Disney’s Moana Producers Visit CU Denver

Photo: Sarai Nissan


Disney has been under the public eye for being a studio that fails to incorporate diversity into its films and characters. In response, Disney hit the drawing board and released its much anticipated indigenous princess flick, Moana.         

Moana follows the story of a young girl in ancient Polynesia, voiced by young actress Auli’i Cravalho, who embarks on a far-reaching quest to find herself and learn more about her ancestral history. As cliché as the film might seem, motifs of heroism and female empowerment are trickled throughout alongside many sing-a-long, tear jerking songs. On Nov. 17, a classroom full of 150 CU Denver students got a peek at the design process of the film with an in-depth presentation by Moana’s creative producers, Hyrum Osmond (Co-Head of Animation) and David G. Derrick Jr. (Story Artist).

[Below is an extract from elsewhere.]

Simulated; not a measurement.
{"material": "amorphous SiO₂/largely crystalline HfO₂ with an oxide layer of Ba, at 10.9×10¹⁴ cations/cm²", "family": "thinner and thicker dipole layers between amorphous silica and largely crystalline hafnia", "design": {"dopant": "Ba", "codopant": null, "share": 50, "cations": 12}, "added_cations_1e14_per_cm2": {"Ba": 10.88}, "method": "Learned potentials made this structure. NEP89 quenched the two films, and PET-MAD relaxed them, and then, with every mass set to 25 u, melted the middle of the stack at 5000 K, held it at 3200 K for 4.5 ps, cooled it to 1400 K in 9 ps and then to 100 K, and relaxed it. r²SCAN at 500 eV (PAW, Γ point, dipole correction) then relaxed it for up to 12 steps, towards 0.12 eV/Å. Atoms tagged 0 stayed where the potentials put them, and those tagged 2 moved as one body. The undoped stacks' and crystalline oxides' values were calculated beforehand in the DFT code, with the same PAW files. A threshold shift is the vacuum step of a blank, which is the same stack with a layer of HfO₂, less this stack's. The blank's layer has as many cations as this one. What HSE06 adds to the blank is taken from a blank with eight. No cell was tested for whether bonds still join the silica to the hafnia.", "check_against_measurements": "At this dose the method failed its check. With La, Al and Y, mean shifts from the blank were 0.37 V off, where predicting no shift gives 0.29, though the three came out in the measured order. From the stack with no layer, which wasn't the check's zero, they were 0.20 V off. The measured values were interpolated or scaled from other doses, and the other elements and quantities are unchecked at this one. No measured shift was compared for Ba.", "limits": "There is no silicon channel, gate metal or fixed charge, and the layer was put at the interface by hand. The potentials have no explicit long-range electrostatics. PET-MAD's energies favour large dipoles more than r²SCAN's do, so it probably exaggerates differences between layers. The slab's free faces can set its gap. The melt's height is fixed by an assumed volume for each oxide, which the added thickness mostly repeats.", "note": "This is one small glass. Its step scatters from glass to glass by 0.6 to 1.2 V, depending on the layer, so only the mean of many is a prediction. A state's shares are as the DFT code divides it among the atoms, and another division would give other shares.", "zero_of_the_shifts": "The blank only adds HfO₂ to HfO₂, which should shift nothing, yet its vacuum step lies 0.41 ± 0.05 V from that of the stack with no layer, for an unknown cause. So the zero of these shifts is unsure by about that much, and those from the blank were mostly more negative than the measured ones.", "threshold_shift_of_all_cells_V": {"mean": -1.905, "standard_error": 0.092, "cells": 128, "mean_from_the_stack_with_no_layer": -1.495}, "r2SCAN": {"vacuum_step_hafnia_less_silica_eV": 0.445, "slab_gap_eV": 3.535, "highest_filled_state_shares": {"O": 0.95, "Si": 0.0, "Hf": 0.04, "Ba": 0.01}, "lowest_empty_state_shares": {"O": 0.7, "Si": 0.19, "Hf": 0.01, "Ba": 0.1}, "threshold_shift_V": -2.421, "largest_force_left_eV_per_angstrom": 0.471, "dopants": {"Ba": {"effective_coordination_number": 5.53, "oxygen_bond_angstrom": 2.692, "share_of_its_oxygens_on_Si": 0.38, "share_of_its_oxygens_on_Hf": 0.62}}, "Si_O_Si_bridges": 43, "oxygens_on_one_Si": 10, "O_O_bonds": 0}, "structure_from_the_learned_potentials": {"cell_angstrom": [10.5, 10.5, 31.0], "elements": "O O Si O Si O O O O O Si Si O O O O O O O Si O O Si O O O O O Si O O O O Si O Si O Si O O Si O O O Si O O O Si O Si Si Si Si Si O O O O O O O O O Si Si Si Si O Si O Si Hf O O O Hf Hf O O O O O O Hf Hf O O O O O O O O O O O O O O O Hf Hf O O Hf Hf O O Hf Hf O O O Hf O O Hf Hf Hf O Hf O O O O O Hf O O Hf Hf O Hf O O O O Hf Hf O O Hf Hf O Ba O O Ba Ba Ba Ba Ba O O O O Ba O Ba O Ba Ba O Ba Ba O O", "tags": "000100110111100000111011001101010000010101100100101111111100111110000000112212212121222121111221222222112111122221221122112121122211211112121112111111111111111111111111", "positions_angstrom": [[3.497, 2.172, 6.168], [4.709, 10.22, 8.495], [0.591, 2.062, 8.53], [7.395, 2.559, 9.078], [2.102, 1.363, 6.178], [1.678, 7.81, 5.07], [0.841, 2.148, 10.136], [4.376, 4.653, 12.725], [9.574, 1.588, 8.186], [8.641, 0.799, 10.534], [6.839, 3.944, 9.597], [8.89, 6.344, 14.508], [4.392, 5.169, 15.216], [1.025, 2.388, 5.513], [9.637, 4.157, 6.261], [4.038, 8.484, 5.722], [7.383, 0.137, 8.137], [5.687, 0.768, 6.328], [2.121, 4.095, 14.081], [4.164, 4.41, 11.149], [8.808, 5.682, 12.875], [10.448, 8.305, 8.803], [4.555, 1.0, 9.464], [7.973, 4.563, 10.595], [1.365, 6.654, 7.451], [8.922, 6.267, 7.882], [9.46, 6.612, 10.516], [2.356, 7.847, 9.741], [2.509, 8.99, 5.828], [5.529, 0.958, 10.74], [2.26, 10.498, 5.303], [2.936, 3.355, 10.977], [4.19, 7.248, 8.099], [8.236, 1.189, 9.005], [9.948, 6.637, 5.536], [6.011, 10.142, 7.47], [7.526, 5.428, 5.841], [3.867, 7.216, 9.663], [5.747, 3.474, 6.243], [5.539, 3.843, 10.548], [4.978, 2.168, 6.783], [7.721, 8.128, 9.443], [10.025, 7.488, 14.462], [4.911, 2.234, 8.426], [9.001, 5.64, 6.39], [5.04, 8.084, 10.349], [5.216, 6.1, 6.203], [1.629, 1.094, 7.727], [8.254, 5.931, 11.404], [0.963, 3.523, 7.89], [3.317, 5.202, 14.006], [9.137, 7.359, 9.074], [5.992, 0.244, 12.148], [2.217, 1.846, 11.025], [6.626, 8.158, 10.674], [3.748, 5.751, 10.33], [2.855, 6.685, 13.562], [1.94, 1.331, 12.477], [6.573, 4.87, 8.296], [2.074, 9.091, 7.381], [7.17, 1.227, 12.729], [3.072, 0.898, 10.047], [9.358, 2.609, 12.57], [4.876, 10.401, 13.222], [8.779, 1.156, 12.176], [6.244, 4.941, 6.689], [4.938, 7.596, 6.731], [1.471, 7.997, 8.376], [6.199, 8.6, 7.003], [1.042, 6.544, 5.852], [1.518, 5.007, 5.568], [0.704, 3.779, 6.288], [10.402, 7.924, 22.023], [7.454, 7.031, 14.856], [6.345, 6.527, 24.114], [9.845, 4.004, 23.925], [6.291, 10.35, 21.382], [8.094, 5.412, 24.407], [8.09, 9.291, 25.86], [8.039, 0.568, 22.295], [6.345, 4.003, 23.923], [8.818, 2.923, 20.73], [2.844, 6.527, 24.116], [4.805, 9.673, 19.912], [4.594, 5.413, 24.406], [1.093, 0.164, 24.392], [8.098, 6.852, 25.927], [9.724, 6.698, 20.686], [9.844, 1.284, 24.106], [4.287, 7.755, 21.53], [9.784, 9.448, 21.057], [2.805, 1.188, 20.482], [3.174, 0.663, 17.197], [4.592, 9.292, 25.864], [4.594, 6.851, 25.93], [3.164, 3.84, 21.22], [6.341, 9.255, 23.911], [4.592, 4.038, 25.876], [9.844, 6.53, 24.105], [4.592, 1.596, 25.921], [9.844, 9.258, 23.909], [6.345, 8.002, 25.497], [3.015, 6.05, 21.43], [4.499, 0.285, 22.27], [2.844, 9.253, 23.91], [6.397, 1.791, 17.702], [9.886, 0.996, 21.501], [1.203, 0.296, 22.311], [6.373, 5.975, 20.017], [1.093, 5.412, 24.405], [9.844, 8.0, 25.492], [1.095, 4.038, 25.877], [1.094, 1.596, 25.923], [10.226, 0.936, 19.499], [2.844, 8.001, 25.497], [2.843, 1.279, 24.105], [0.572, 2.79, 21.793], [1.116, 0.203, 17.586], [9.844, 2.746, 25.504], [6.344, 2.745, 25.503], [5.364, 3.166, 18.627], [9.657, 2.733, 18.826], [8.093, 4.038, 25.879], [8.051, 5.399, 22.273], [2.842, 4.003, 23.921], [4.764, 5.442, 22.342], [1.75, 7.977, 21.336], [4.592, 0.163, 24.391], [1.089, 6.851, 25.927], [6.344, 1.279, 24.108], [4.24, 9.66, 17.979], [2.434, 2.253, 22.086], [8.094, 1.596, 25.925], [3.067, 9.616, 21.007], [10.231, 9.246, 17.524], [0.689, 2.241, 17.524], [1.054, 5.587, 22.272], [1.092, 9.291, 25.863], [9.855, 4.663, 21.403], [8.094, 0.166, 24.391], [2.316, 9.418, 18.99], [6.104, 10.27, 17.37], [6.194, 6.833, 21.695], [2.844, 2.745, 25.501], [6.898, 6.787, 11.507], [8.764, 9.559, 15.318], [4.207, 8.035, 16.927], [9.495, 10.459, 12.978], [6.736, 3.845, 14.271], [0.01, 2.745, 15.085], [6.233, 3.418, 21.217], [5.149, 5.762, 17.87], [2.818, 3.204, 18.815], [8.273, 2.443, 17.449], [9.11, 4.944, 15.263], [10.496, 4.462, 19.414], [3.02, 5.919, 19.48], [0.549, 4.424, 11.945], [6.804, 9.38, 11.681], [8.22, 9.076, 19.026], [7.085, 8.566, 21.263], [1.208, 9.167, 13.306], [0.944, 7.085, 18.624], [5.824, 2.242, 15.862], [3.55, 1.599, 14.797], [5.033, 7.876, 14.517], [6.862, 0.896, 19.813], [0.951, 0.214, 15.567]]}, "structure_after_r2SCAN": {"cell_angstrom": [10.5, 10.5, 31.0], "elements": "O O Si O Si O O O O O Si Si O O O O O O O Si O O Si O O O O O Si O O O O Si O Si O Si O O Si O O O Si O O O Si O Si Si Si Si Si O O O O O O O O O Si Si Si Si O Si O Si Hf O O O Hf Hf O O O O O O Hf Hf O O O O O O O O O O O O O O O Hf Hf O O Hf Hf O O Hf Hf O O O Hf O O Hf Hf Hf O Hf O O O O O Hf O O Hf Hf O Hf O O O O Hf Hf O O Hf Hf O Ba O O Ba Ba Ba Ba Ba O O O O Ba O Ba O Ba Ba O Ba Ba O O", "tags": "000100110111100000111011001101010000010101100100101111111100111110000000112212212121222121111221222222112111122221221122112121122211211112121112111111111111111111111111", "positions_angstrom": [[3.497, 2.172, 6.168], [4.709, 10.22, 8.495], [0.591, 2.062, 8.53], [7.399, 2.555, 9.002], [2.102, 1.363, 6.178], [1.678, 7.81, 5.07], [0.844, 2.097, 10.116], [4.624, 4.47, 12.626], [9.574, 1.588, 8.186], [8.677, 0.802, 10.511], [6.81, 3.901, 9.567], [9.292, 6.369, 14.394], [5.15, 5.287, 14.943], [1.025, 2.388, 5.513], [9.637, 4.157, 6.261], [4.038, 8.484, 5.722], [7.383, 0.137, 8.137], [5.687, 0.768, 6.328], [2.679, 4.124, 14.389], [4.19, 4.42, 11.089], [8.683, 5.75, 12.862], [10.448, 8.305, 8.803], [4.596, 1.012, 9.478], [7.891, 4.486, 10.622], [1.365, 6.654, 7.451], [8.922, 6.267, 7.882], [9.438, 6.565, 10.482], [2.369, 7.852, 9.741], [2.509, 8.99, 5.828], [5.71, 0.866, 10.628], [2.26, 10.498, 5.303], [2.801, 3.586, 10.953], [4.19, 7.248, 8.099], [8.236, 1.189, 9.005], [9.948, 6.637, 5.536], [6.011, 10.142, 7.47], [7.526, 5.428, 5.841], [3.908, 7.274, 9.669], [5.747, 3.474, 6.243], [5.44, 3.73, 10.381], [4.978, 2.168, 6.783], [7.736, 8.138, 9.378], [10.441, 7.399, 13.89], [4.911, 2.234, 8.426], [9.001, 5.64, 6.39], [5.068, 8.198, 10.307], [5.216, 6.1, 6.203], [1.629, 1.094, 7.727], [8.236, 5.869, 11.353], [0.963, 3.523, 7.89], [3.856, 5.163, 13.994], [9.142, 7.352, 9.068], [6.12, 0.176, 12.058], [2.188, 2.045, 11.046], [6.661, 8.141, 10.616], [3.878, 5.844, 10.385], [3.23, 6.561, 13.451], [1.97, 1.585, 12.53], [6.573, 4.87, 8.296], [2.074, 9.091, 7.381], [7.263, 1.155, 12.683], [3.177, 1.07, 10.192], [9.332, 2.718, 12.513], [4.914, 10.295, 13.016], [8.882, 1.222, 12.126], [6.244, 4.941, 6.689], [4.938, 7.596, 6.731], [1.471, 7.997, 8.376], [6.199, 8.6, 7.003], [1.042, 6.544, 5.852], [1.518, 5.007, 5.568], [0.704, 3.779, 6.288], [11.034, 7.626, 21.514], [8.075, 7.092, 15.186], [6.973, 6.186, 23.59], [10.473, 3.663, 23.4], [6.913, 10.098, 20.809], [8.722, 5.07, 23.882], [8.718, 8.949, 25.336], [8.662, 0.271, 21.753], [6.972, 3.661, 23.398], [9.456, 2.585, 20.217], [3.472, 6.185, 23.591], [5.43, 9.33, 19.442], [5.222, 5.071, 23.882], [1.721, -0.177, 23.868], [8.725, 6.51, 25.402], [10.346, 6.396, 20.176], [10.471, 0.942, 23.582], [4.9, 7.462, 21.101], [10.395, 9.108, 20.501], [3.474, 0.903, 19.975], [3.641, 0.436, 16.863], [5.22, 8.95, 25.339], [5.222, 6.51, 25.405], [3.742, 3.558, 20.728], [6.969, 8.914, 23.386], [5.22, 3.696, 25.351], [10.472, 6.188, 23.58], [5.22, 1.255, 25.396], [10.472, 8.916, 23.384], [6.973, 7.66, 24.972], [3.617, 5.735, 20.973], [5.14, -0.026, 21.763], [3.472, 8.911, 23.385], [6.975, 1.57, 17.327], [10.509, 0.657, 20.969], [1.852, -0.077, 21.768], [7.144, 5.938, 19.534], [1.721, 5.071, 23.88], [10.472, 7.658, 24.967], [1.723, 3.697, 25.352], [1.721, 1.254, 25.398], [10.925, 0.686, 18.976], [3.472, 7.66, 24.973], [3.471, 0.937, 23.58], [1.199, 2.438, 21.295], [1.621, -0.076, 17.357], [10.472, 2.404, 24.98], [6.971, 2.403, 24.978], [6.038, 3.009, 18.266], [10.255, 2.469, 18.307], [8.72, 3.696, 25.354], [8.693, 5.058, 21.763], [3.47, 3.661, 23.397], [5.401, 5.12, 21.811], [2.382, 7.636, 20.851], [5.22, -0.179, 23.866], [1.717, 6.509, 25.402], [6.971, 0.938, 23.584], [4.79, 9.457, 17.566], [3.075, 1.945, 21.576], [8.721, 1.254, 25.4], [3.678, 9.294, 20.593], [10.79, 8.919, 17.235], [1.288, 2.024, 17.06], [1.67, 5.25, 21.757], [1.72, 8.949, 25.338], [10.483, 4.321, 20.914], [8.721, -0.176, 23.867], [2.879, 9.136, 18.608], [6.577, 10.078, 16.789], [6.778, 6.597, 21.287], [3.472, 2.403, 24.976], [6.856, 6.72, 11.364], [9.189, 9.553, 15.319], [4.622, 7.812, 16.58], [9.722, 10.615, 12.937], [7.296, 3.625, 14.017], [0.499, 2.378, 14.643], [6.889, 3.12, 20.78], [5.787, 5.564, 17.504], [3.432, 2.961, 18.336], [8.861, 2.135, 16.878], [9.856, 4.96, 14.926], [11.099, 4.172, 18.92], [3.686, 5.642, 19.025], [0.966, 5.242, 12.675], [6.95, 9.293, 11.68], [8.816, 7.891, 18.675], [7.706, 8.307, 20.844], [1.588, 9.352, 13.063], [1.718, 6.785, 18.027], [6.201, 2.156, 15.585], [3.94, 1.61, 14.649], [5.599, 7.858, 14.314], [7.394, 0.707, 19.269], [1.354, -0.049, 15.29]]}, "run_times": ["melt and quench of 2 cells with the learned potential PET-MAD, 64 runs (168 atoms): 2,013 to 5,289 s each on 4 vCPUs (AMD EPYC, Intel Xeon).", "r²SCAN relaxation, 127 runs (168 atoms): 137 to 1,746 s each on 16 vCPUs (AMD EPYC, Intel Xeon).", "HSE06 single point, 4 runs (168 atoms): 495 to 1,125 s each on 16 vCPUs (AMD EPYC, Intel Xeon).", "r²SCAN relaxation (168 atoms): 643 s on 16 vCPUs (AMD EPYC)."]}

1}, "mean_difference": -0.0167, "mean_absolute_difference_as_percent_of_the_mean_size": 3.8, "mean_absolute_difference_in_changes_between_members_as_percent_of_their_mean_size": 5.9}, "ωB97M-V against r²SCAN+rVV10": {"on_each_member's_sign": {"agree": 3, "disagree": 0}, "on_each_pair's_order": {"agree": 2, "disagree": 0, "too_close_to_tell": 1}, "mean_difference": -0.113, "mean_absolute_difference_as_percent_of_the_mean_size": 25.6, "mean_absolute_difference_in_changes_between_members_as_percent_of_their_mean_size": 23.5}, "RPBE against r²SCAN+rVV10": {"on_each_member's_sign": {"agree": 0, "disagree": 3}, "on_each_pair's_order": {"agree": 0, "disagree": 2, "too_close_to_tell": 1}, "mean_difference": 0.79, "mean_absolute_difference_as_percent_of_the_mean_size": 178.2, "mean_absolute_difference_in_changes_between_members_as_percent_of_their_mean_size": 152.9}}}, {"quantity": "the reaction energy, in eV", "methods_and_checks": [{"for": ["Si(nPr)(OMe)₃", "SiPh(OMe)₃"], "about": "Plane-wave PAW DFT on slabs in the DFT code, with no zero-point terms. A learned potential proposed the structures, r²SCAN+rVV10 converged them, and any other method is a single point on those. This sort of step hasn't been checked against measurements. Where 19 of our saddles' energies from the gas were set against experiments, mostly for small molecules on silicon and metals, r²SCAN+rVV10 was off by 0.38 eV on average (76% of their mean size), and too low in 18. On the same structures the error was 0.30 eV (59%) in rev-vdW-DF2, 0.28 eV (56%) in RPBE. RPBE has no dispersion term, so can put a state that dispersion binds, as it does a large adsorbed molecule, far too high. The methods' agreement is therefore also counted without it."}, {"for": ["SiMe₃(OMe)"], "about": "Plane-wave PAW DFT on slabs in the DFT code, with no zero-point terms. A learned potential proposed the structures, r²SCAN+rVV10 converged them, and any other method is a single point on those. This sort of step hasn't been checked against measurements. Where 19 of our saddles' energies from the gas were set against experiments, mostly for small molecules on silicon and metals, r²SCAN+rVV10 was off by 0.38 eV on average (76% of their mean size), and too low in 18. On the same structures the error was 0.30 eV (59%) in rev-vdW-DF2, 0.28 eV (56%) in RPBE. RPBE has no dispersion term, so can put a state that dispersion binds, as it does a large adsorbed molecule, far too high. The methods' agreement is therefore also counted without it. A value “on a cluster” is a hybrid's on the slab, corrected to the named method on a cluster that is cut from it, and so isn't independent of that hybrid's."}], "members": [{"member": "Si(nPr)(OMe)₃", "r²SCAN+rVV10": 0.62, "HSE06-D3(BJ)": 0.3, "rev-vdW-DF2": 0.5, "RPBE": 1.22, "ωB97M-V": 0.53}, {"member": "SiMe₃(OMe)", "r²SCAN+rVV10": 0.67, "CCSD(T) on a cluster": 0.6, "HSE06-D3(BJ)": 0.35, "rev-vdW-DF2": 0.57, "RPBE": 0.95, "ωB97M-V": 0.64}, {"member": "SiPh(OMe)₃", "r²SCAN+rVV10": 0.61, "HSE06-D3(BJ)": 0.25, "rev-vdW-DF2": 0.48, "RPBE": 1.16, "ωB97M-V": 0.53}], "agreement": {"margin": 0.03, "all methods but RPBE and CCSD(T) on a cluster": {"on_each_member's_sign": {"agree": 3, "disagree": 0}, "on_each_pair's_order": {"agree": 2, "disagree": 0, "too_close_to_tell": 1}}, "all methods": {"on_each_member's_sign": {"agree": 3, "disagree": 0}, "on_each_pair's_order": {"agree": 0, "disagree": 2, "too_close_to_tell": 1}}, "HSE06-D3(BJ) against r²SCAN+rVV10": {"on_each_member's_sign": {"agree": 3, "disagree": 0}, "on_each_pair's_order": {"agree": 2, "disagree": 0, "too_close_to_tell": 1}, "mean_difference": -0.333, "mean_absolute_difference_as_percent_of_the_mean_size": 52.6, "mean_absolute_difference_in_changes_between_members_as_percent_of_their_mean_size": 66.7}, "rev-vdW-DF2 against r²SCAN+rVV10": {"on_each_member's_sign": {"agree": 3, "disagree": 0}, "on_each_pair's_order": {"agree": 2, "disagree": 0, "too_close_to_tell": 1}, "mean_difference": -0.117, "mean_absolute_difference_as_percent_of_the_mean_size": 18.4, "mean_absolute_difference_in_changes_between_members_as_percent_of_their_mean_size": 50.0}, "ωB97M-V against r²SCAN+rVV10": {"on_each_member's_sign": {"agree": 3, "disagree": 0}, "on_each_pair's_order": {"agree": 2, "disagree": 0, "too_close_to_tell": 1}, "mean_difference": -0.0667, "mean_absolute_difference_as_percent_of_the_mean_size": 10.5, "mean_absolute_difference_in_changes_between_members_as_percent_of_their_mean_size": 100.0}, "RPBE against r²SCAN+rVV10": {"on_each_member's_sign": {"agree": 3, "disagree": 0}, "on_each_pair's_order": {"agree": 0, "disagree": 2, "too_close_to_tell": 1}, "mean_difference": 0.477, "mean_absolute_difference_as_percent_of_the_mean_size": 75.3, "mean_absolute_difference_in_changes_between_members_as_percent_of_their_mean_size": 533.3}}}]}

After joining Walt Disney Studios back in 2008, Osmond was able to work on his immense portfolio of not-so-little films. He’s had his hands in Disney box office smash hits such as Frozen, Tangled, and Wreck-It Ralph. With so many years of experience under his belt, he was now able to incorporate his own creative flair into Moana. “As a kid I remember watching Aladdin in theaters, so working on Moana is a dream come true,” Osmond said.

With producing a potential Oscar winning film comes the need for accurately portraying the real stories of the people found on the Pacific islands. Explaining that as the film was pitched to John Lasseter, creative honcho for hit films such as Zootopia and Toy Story, Osmond made sure that the film stayed true to its original authentic vision by sending his team out on a research mission.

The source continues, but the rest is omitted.